Is JPMorgan Chase out of control?
JPMorgan has paid more than $8.5 billion in legal settlements stemming from a slew of major investment mistakes – yet the banking giant keeps rolling on. How?
Neil Hall/Reuters/File
Is the headline risk finally catching up with JPMorgan? The relentless barrage of legal problems hasn't hurt the company's business one whit so far from outward appearances, but might it be affecting the stock price?
Josh Rosner's latest investigative report at Graham Fisher suggests that the nation's most notorious Too Big To Fail bank is an absolute swamp.
Over the four years ending 2012, Rosner notes that JPMorgan has paid more than $8.5 billion in legal settlements, equal to roughly 12% of all company net income generated during that period. And with the investigations and actions continuing to pile up, it seems as though there's no end in sight.
How are they able to do this?
Simple - no high-ranking executives at the company are ever at any personal risk, it's just the company's profits at risk - and those profits have been fattened to such a huge extent, for so long, by the Federal Reserve and Treasury, that it almost doesn't matter. There's probably no amount of money that JPMorgan can be forced to settle for that can stop the company from rolling on. And if a handful of people have to lose their jobs every once in awhile, so what?

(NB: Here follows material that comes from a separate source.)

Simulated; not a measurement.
{"formula": "Na3Ni2PtO6", "space_group": "C2/m", "property": "electric field gradients and quadrupole couplings", "method": {"name": "r²SCAN+U (U = 2.4 eV on Ni)", "program": "our DFT code", "known_error": "In our tests on 74 crystals, none a known magnet or with a U, 83 quadrupole couplings lay typically 10% from the measured ones, but small ones can be far off, and in four salts with nearly degenerate d orbitals Fe's Mössbauer splittings were mostly 1.6 to 3 times too large."}, "notes": ["The gradients are for atoms at rest. Vzz is the tensor's principal value of largest size. A coupling is the size of eQVzz/h, for the isotope's tabulated quadrupole moment Q (Stone, IAEA, INDC(NDS)-0833, 2021). A site's number counts its element's sites in the structure's order.", "Spin–orbit coupling is left out, which can move the gradients at and beside Pt. In our tests it moved some heavy elements' by next to nothing, and Bi's in Bi₂Se₃ by over half.", "The gradient at Ni is less sure than the known error says. In our repeats of gradients over 0.3 × 10²¹ V/m² that passed our other checks, our DFT code's and VASP's sizes differed by over a quarter at 17 of 48 sites of Ni and 12 of 44 of Ir, against 4% of all others.", "The gradients are those of the magnetic state, whose order, uneven filling of the orbitals or slight distortion can give a site a gradient or an asymmetry that the structure's symmetry forbids. Where it makes a site's atoms differ, the largest is given. An NQR line leaves out the hyperfine field of that order, which would split it.", "The remaining notes are on the crystal's structure and ground state.", "r²SCAN+U can choose the wrong magnetic order, or give one to a crystal that really has none."], "caution": "Some of these results are doubtful; see the notes after them.", "values": {"sites": {"Na1": {"Vzz_1e21_V_per_m2": -0.98, "asymmetry": 0.69, "Vzz_axis": "at 42° to its shortest bond (to O)", "isotope": "23Na", "quadrupole_coupling_size_MHz": 2.46, "highest_NQR_line_MHz": 1.32}, "Na2": {"Vzz_1e21_V_per_m2": -0.88, "asymmetry": 0.18, "Vzz_axis": "at 37° to its shortest bond (to O)", "isotope": "23Na", "quadrupole_coupling_size_MHz": 2.22, "highest_NQR_line_MHz": 1.11}, "Ni": {"Vzz_1e21_V_per_m2": 0.31, "asymmetry": 0.34, "isotope": "61Ni", "quadrupole_coupling_size_MHz": 1.23, "highest_NQR_line_MHz": 0.627}, "Pt": {"Vzz_1e21_V_per_m2": null}, "O1": {"Vzz_1e21_V_per_m2": 8.39, "asymmetry": 0.21, "isotope": "17O", "quadrupole_coupling_size_MHz": 5.19, "highest_NQR_line_MHz": 1.54}, "O2": {"Vzz_1e21_V_per_m2": 8.6, "asymmetry": 0.18, "isotope": "17O", "quadrupole_coupling_size_MHz": 5.32, "highest_NQR_line_MHz": 1.59}}}, "structure": {"cell": {"a": 5.29, "b": 9.158, "c": 5.495, "beta": 108.81}, "sites": [["Na", "2a", 0, 0, 0], ["Na", "4g", 0, 0.3295, 0], ["Ni", "4h", 0, 0.1667, 0.5], ["Pt", "2d", 0, 0.5, 0.5], ["O", "4i", 0.2424, 0, 0.7016], ["O", "8j", 0.2299, 0.3371, 0.7022]], "relaxed_in": "r²SCAN+U (U = 2.4 eV on Ni)", "starting_structure": "a calculated one from the Alexandria database"}, "ground_state": {"method": "r²SCAN+U", "program": "our DFT code", "energy_above_hull_meV_per_atom": 0, "magnetic_order": "ferromagnetic"}, "notes_on_the_results": {"notes": ["In 10²¹ V/m², Vzz comes out as +2.53 (asymmetry 0.15) at Pt. That isn't given as a value, since it's what is left of large parts that cancel, on which our codes have disagreed.", "At Ni, O1 and O2, a coarser mesh of k-points may change the gradient by up to a quarter, or by 0.04 × 10²¹ V/m² where it is small.", "The remaining notes are on the crystal's structure and ground state.", "The electrons with a U may settle in several states, and this is the lowest that a search found in this cell.", "The ground state's Fermi level lies about 0.2 eV below a gap of about 2.4 eV, with 1 hole between them for every 12 atoms.", "The crystal comes out as a metal with its U, which suits insulators: a U favours moments, and an order of charges or orbitals that would open a gap can be missed."]}, "run_times": {"this_property": ["Our DFT code, r²SCAN+U single point with electric field gradients, 2 runs (12 atoms, spin-polarised): 51 s (800 k-points) and 2.4 min (1,584 k-points) on 16 vCPUs (Intel Xeon)."]}}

This is what happens when you make it clear to the marketplace that a firm is too important systemically for it to ever truly be in danger. The big banks would have to be caught openly funding assassinations in a third world country to actually be at existential risk - and even then they'd probably claw their way out using the near-limitless amount of money and influence at their disposal. Five years after the financial crisis, we now have banks that are even bigger and more unmanageable, despite the rickety latticework of new regulation we've attempted to encircle them with.
I'm not casting judgment on this system, I'm just pragmatically relaying to you the facts and the way things currently work. It is for you to decide if there is a better way or if we should allow the TBTF banking hegemony continue in the interest of the nation's economy.
JPMorgan's CEO Jamie Dimon has made the case that America needs giant, global banks so that we can compete for giant, global deals. He seems to believe very strongly that this is somehow worth the risks that his firm's giant-ness engender. Apparently, there is consensus in Washington for this view, because his bank has only grown larger in the wake of the bailouts.
The stock market looks to be voting on whether or not the bad press matters once again. In the wake of the London Whale fiasco, the markets rewarded JPM shares for the deftness with which the bank put the issue to bed. But now, from a technical standpoint, the headlines appear to be keeping equity buyers away from the name as the recent lower-high put in might represent the right hump of a textbook head-and-shoulders pattern.